§ PROMPT:
Across the records, how many lines contain "sound"? Answer with the number alone.

§ EXTRACTED ENTRIES:
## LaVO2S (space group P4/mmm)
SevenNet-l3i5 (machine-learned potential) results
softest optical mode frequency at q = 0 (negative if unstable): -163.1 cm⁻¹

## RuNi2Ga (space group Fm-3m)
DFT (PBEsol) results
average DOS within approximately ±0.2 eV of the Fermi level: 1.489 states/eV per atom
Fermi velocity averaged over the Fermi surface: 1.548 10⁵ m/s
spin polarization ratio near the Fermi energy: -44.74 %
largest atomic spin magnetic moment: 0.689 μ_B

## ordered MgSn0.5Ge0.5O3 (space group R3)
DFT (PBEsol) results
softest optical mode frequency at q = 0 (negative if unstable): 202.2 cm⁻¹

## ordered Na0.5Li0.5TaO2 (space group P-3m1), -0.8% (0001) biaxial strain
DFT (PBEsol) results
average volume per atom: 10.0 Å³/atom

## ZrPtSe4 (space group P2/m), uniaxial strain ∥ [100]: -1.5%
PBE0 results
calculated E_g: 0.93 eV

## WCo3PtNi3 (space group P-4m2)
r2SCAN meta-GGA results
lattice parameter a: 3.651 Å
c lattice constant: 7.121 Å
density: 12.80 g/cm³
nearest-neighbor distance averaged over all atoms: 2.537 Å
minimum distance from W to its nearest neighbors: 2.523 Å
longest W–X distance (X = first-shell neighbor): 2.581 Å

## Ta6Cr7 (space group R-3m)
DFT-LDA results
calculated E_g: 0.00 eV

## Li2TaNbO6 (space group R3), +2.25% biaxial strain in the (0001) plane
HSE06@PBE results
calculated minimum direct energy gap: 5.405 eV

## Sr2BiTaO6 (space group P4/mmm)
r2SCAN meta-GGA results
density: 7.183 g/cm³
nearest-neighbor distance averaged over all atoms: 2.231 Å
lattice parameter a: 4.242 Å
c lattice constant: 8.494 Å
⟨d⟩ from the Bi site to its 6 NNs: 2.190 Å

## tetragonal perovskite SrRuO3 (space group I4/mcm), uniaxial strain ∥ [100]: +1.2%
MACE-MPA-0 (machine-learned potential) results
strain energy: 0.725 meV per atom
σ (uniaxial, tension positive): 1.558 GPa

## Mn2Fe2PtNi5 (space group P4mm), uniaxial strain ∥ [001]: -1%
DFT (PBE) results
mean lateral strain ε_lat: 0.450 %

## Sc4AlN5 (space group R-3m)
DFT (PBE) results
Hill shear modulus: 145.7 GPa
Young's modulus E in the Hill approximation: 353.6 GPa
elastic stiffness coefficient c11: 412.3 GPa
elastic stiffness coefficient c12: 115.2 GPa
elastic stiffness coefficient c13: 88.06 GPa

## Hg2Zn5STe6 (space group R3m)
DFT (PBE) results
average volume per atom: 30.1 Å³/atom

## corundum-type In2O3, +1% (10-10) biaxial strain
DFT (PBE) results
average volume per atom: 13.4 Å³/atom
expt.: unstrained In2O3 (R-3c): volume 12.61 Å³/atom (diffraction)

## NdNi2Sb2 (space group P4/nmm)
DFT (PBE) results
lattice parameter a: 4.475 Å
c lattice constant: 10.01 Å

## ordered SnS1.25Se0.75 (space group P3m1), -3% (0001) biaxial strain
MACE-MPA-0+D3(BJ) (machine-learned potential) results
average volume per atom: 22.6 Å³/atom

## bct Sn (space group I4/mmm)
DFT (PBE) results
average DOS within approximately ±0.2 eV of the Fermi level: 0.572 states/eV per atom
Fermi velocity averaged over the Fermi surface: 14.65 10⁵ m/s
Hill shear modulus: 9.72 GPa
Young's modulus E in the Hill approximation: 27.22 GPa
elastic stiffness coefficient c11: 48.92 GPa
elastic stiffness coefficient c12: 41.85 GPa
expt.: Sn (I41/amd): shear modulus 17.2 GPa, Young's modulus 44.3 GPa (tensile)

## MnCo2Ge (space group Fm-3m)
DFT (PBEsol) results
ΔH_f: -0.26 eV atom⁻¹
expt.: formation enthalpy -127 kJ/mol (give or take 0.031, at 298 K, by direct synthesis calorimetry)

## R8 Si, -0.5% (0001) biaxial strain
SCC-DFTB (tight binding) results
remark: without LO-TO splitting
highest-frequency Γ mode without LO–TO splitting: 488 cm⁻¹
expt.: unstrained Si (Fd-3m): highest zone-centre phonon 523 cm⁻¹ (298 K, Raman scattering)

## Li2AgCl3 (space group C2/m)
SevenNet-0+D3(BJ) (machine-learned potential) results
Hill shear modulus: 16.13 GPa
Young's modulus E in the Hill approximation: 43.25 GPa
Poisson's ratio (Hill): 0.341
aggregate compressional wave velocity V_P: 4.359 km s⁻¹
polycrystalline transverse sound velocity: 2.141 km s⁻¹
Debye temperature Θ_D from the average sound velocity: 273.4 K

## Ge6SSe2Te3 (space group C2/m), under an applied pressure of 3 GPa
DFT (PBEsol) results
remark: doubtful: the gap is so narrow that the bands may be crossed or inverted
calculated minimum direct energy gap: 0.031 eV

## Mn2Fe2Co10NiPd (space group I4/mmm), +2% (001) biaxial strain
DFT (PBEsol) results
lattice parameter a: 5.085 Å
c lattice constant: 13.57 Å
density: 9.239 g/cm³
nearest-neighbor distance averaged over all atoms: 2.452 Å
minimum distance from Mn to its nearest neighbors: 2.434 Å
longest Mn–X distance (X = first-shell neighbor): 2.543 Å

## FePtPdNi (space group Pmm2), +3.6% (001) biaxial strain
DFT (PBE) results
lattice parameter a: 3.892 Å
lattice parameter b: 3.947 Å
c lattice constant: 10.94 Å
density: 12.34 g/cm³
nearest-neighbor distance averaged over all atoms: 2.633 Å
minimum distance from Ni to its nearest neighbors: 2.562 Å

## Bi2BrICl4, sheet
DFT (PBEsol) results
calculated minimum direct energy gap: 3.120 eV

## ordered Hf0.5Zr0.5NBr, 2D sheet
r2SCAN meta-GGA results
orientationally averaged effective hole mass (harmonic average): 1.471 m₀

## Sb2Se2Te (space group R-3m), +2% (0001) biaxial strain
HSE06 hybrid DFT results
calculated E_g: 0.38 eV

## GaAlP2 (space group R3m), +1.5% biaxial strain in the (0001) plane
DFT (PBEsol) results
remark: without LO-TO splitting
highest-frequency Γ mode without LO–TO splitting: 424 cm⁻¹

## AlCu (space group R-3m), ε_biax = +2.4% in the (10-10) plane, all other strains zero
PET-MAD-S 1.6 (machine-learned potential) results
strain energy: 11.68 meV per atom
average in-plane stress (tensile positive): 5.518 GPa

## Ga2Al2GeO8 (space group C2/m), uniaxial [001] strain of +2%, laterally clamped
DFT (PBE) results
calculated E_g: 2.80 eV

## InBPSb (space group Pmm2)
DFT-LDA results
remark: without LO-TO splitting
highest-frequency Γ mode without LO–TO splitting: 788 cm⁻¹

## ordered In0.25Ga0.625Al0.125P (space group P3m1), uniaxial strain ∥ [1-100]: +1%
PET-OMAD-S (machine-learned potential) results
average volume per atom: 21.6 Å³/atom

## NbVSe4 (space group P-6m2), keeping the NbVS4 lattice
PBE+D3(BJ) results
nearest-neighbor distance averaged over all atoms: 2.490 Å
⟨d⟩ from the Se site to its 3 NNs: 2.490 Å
* * *
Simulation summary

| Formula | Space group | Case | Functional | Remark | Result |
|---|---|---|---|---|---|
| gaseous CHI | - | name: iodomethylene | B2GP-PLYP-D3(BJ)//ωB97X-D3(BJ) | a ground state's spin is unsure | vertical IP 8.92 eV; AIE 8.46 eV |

§ SOLVED PROBLEM:
2